## YOUR TASKS
a) Answer these questions from the Baldur reference page, marking each answer (i), (ii) or (iii).
(i) Which compatibility guarantees cover the names in v1.x?
(ii) What does Django pass as the quarantine_callback?
(iii) What does the "arq" execution mode currently fall back to, and with what kind of log?
b) List all the top-level entry points that the Baldur reference page names in its opening description, one per line.

Skip to content

baldur — Facade & Bootstrap

The top-level entry points: bootstrap wiring, the resilience facade, the leader-elected scheduler, SQL transaction scope, the admin server, and the framework-extra hooks. Every name below is covered by SemVer compatibility guarantees in v1.x.

Bootstrap

init

init(
    quarantine_callback: (
        Callable[[Exception], None] | None
    ) = None,
    task_backend: str = "inline",
) -> None

Initialize the Baldur framework.

Idempotent — safe to call multiple times. Second and later calls are silent DEBUG-level no-ops.

Parameters:

Name Type Description Default
quarantine_callback Callable[[Exception], None] | None

Optional callable invoked with the FatalConfigError instance when startup config validation fails fatally. Django passes its own _activate_quarantine_mode wrapper here. FastAPI/Flask adapters may pass None.

None
task_backend str

Scheduler execution mode (429 Part 6, C13). - "inline" (default): jobs run on the in-process LeaderScheduler thread. Zero extra dependency; matches Sentry / OTEL precedent. - "celery": scheduled ticks enqueue via the corresponding Celery @shared_task's .delay() instead of running inline. Requires pip install baldur-framework[celery] / an already-configured Celery app. - "arq": reserved for future baldur-framework[arq] extra; currently falls back to inline with a WARNING log.

## DATA TO EXAMINE

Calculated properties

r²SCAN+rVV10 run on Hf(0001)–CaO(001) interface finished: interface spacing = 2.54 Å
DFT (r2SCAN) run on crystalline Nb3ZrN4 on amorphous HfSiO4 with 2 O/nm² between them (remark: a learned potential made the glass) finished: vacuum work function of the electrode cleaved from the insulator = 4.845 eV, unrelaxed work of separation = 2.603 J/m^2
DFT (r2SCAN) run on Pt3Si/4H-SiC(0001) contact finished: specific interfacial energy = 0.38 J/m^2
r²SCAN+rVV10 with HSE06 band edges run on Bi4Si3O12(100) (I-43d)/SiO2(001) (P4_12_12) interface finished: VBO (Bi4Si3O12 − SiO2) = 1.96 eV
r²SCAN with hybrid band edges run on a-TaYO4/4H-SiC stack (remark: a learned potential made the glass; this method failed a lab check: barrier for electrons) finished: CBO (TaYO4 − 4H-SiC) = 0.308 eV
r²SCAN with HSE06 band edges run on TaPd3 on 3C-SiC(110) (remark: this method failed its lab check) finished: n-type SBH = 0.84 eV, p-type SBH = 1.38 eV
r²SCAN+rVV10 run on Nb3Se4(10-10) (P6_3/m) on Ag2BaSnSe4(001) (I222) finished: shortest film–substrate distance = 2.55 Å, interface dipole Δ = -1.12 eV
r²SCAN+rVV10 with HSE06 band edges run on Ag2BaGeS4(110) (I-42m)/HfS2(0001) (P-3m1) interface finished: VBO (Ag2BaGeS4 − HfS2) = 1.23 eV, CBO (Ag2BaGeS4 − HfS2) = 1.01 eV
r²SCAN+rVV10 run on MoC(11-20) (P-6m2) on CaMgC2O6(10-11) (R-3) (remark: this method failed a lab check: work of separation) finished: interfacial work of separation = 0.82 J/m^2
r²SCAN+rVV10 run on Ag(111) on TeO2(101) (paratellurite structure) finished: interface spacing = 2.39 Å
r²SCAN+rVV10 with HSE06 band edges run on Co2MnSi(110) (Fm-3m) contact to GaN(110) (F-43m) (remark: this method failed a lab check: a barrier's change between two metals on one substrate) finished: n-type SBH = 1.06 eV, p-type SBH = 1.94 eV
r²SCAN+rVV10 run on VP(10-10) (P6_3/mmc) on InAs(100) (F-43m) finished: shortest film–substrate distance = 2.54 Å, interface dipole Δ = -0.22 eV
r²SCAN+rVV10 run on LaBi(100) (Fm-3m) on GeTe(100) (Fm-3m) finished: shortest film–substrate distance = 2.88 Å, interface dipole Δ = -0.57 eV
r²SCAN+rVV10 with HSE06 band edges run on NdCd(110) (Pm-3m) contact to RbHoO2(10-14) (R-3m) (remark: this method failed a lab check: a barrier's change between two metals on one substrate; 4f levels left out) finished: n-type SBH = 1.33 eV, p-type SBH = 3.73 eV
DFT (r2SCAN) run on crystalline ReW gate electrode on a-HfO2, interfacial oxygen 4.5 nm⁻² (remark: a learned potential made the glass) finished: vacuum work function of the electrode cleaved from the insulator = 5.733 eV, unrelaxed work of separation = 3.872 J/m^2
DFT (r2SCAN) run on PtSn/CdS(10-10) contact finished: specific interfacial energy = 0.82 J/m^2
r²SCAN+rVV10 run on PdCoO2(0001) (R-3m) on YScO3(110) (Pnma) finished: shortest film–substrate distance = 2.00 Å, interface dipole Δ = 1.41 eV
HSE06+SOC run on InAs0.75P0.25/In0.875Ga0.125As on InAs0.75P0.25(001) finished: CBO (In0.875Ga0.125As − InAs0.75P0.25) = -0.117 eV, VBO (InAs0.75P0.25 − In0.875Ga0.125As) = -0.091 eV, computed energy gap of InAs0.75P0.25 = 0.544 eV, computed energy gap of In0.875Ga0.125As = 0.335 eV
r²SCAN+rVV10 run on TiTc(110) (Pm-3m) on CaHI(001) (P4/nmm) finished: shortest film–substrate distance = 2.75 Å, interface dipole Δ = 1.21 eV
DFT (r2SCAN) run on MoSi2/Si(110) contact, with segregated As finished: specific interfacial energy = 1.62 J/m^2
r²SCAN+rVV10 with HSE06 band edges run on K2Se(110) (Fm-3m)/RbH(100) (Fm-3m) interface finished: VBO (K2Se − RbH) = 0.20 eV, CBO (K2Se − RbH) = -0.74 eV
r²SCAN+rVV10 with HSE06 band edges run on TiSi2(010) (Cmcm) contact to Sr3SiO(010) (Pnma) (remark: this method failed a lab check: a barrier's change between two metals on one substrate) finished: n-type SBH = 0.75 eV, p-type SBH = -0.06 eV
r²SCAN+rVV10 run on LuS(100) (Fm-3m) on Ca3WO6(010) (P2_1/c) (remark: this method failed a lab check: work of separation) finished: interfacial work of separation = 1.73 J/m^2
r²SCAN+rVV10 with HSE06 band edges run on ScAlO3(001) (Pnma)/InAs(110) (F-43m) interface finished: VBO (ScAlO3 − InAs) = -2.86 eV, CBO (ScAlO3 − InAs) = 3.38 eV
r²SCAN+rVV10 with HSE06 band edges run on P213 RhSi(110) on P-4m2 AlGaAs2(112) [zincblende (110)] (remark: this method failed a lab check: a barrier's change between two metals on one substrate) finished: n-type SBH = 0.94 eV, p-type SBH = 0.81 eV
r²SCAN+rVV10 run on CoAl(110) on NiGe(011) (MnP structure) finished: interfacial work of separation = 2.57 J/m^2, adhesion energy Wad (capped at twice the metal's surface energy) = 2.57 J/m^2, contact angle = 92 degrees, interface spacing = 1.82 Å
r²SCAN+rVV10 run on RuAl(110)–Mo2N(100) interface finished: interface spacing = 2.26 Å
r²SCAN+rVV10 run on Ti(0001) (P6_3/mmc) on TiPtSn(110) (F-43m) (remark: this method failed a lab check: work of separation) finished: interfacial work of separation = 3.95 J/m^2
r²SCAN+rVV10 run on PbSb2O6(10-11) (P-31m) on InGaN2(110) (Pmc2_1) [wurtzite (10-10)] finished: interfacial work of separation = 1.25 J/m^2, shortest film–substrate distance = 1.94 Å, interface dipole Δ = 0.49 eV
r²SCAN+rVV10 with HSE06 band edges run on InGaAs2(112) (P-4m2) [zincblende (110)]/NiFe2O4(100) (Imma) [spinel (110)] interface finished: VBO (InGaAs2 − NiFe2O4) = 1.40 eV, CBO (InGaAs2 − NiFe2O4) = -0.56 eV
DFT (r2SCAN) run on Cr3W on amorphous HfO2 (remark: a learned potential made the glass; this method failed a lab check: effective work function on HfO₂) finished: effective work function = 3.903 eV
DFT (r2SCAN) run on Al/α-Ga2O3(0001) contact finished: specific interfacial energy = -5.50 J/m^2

## EXERCISE RESULTS
a)
(i) SemVer compatibility guarantees
(ii) Its own _activate_quarantine_mode wrapper
(iii) It falls back to inline, with a WARNING log

b)
bootstrap wiring
the resilience facade
the leader-elected scheduler
SQL transaction scope
the admin server
the framework-extra hooks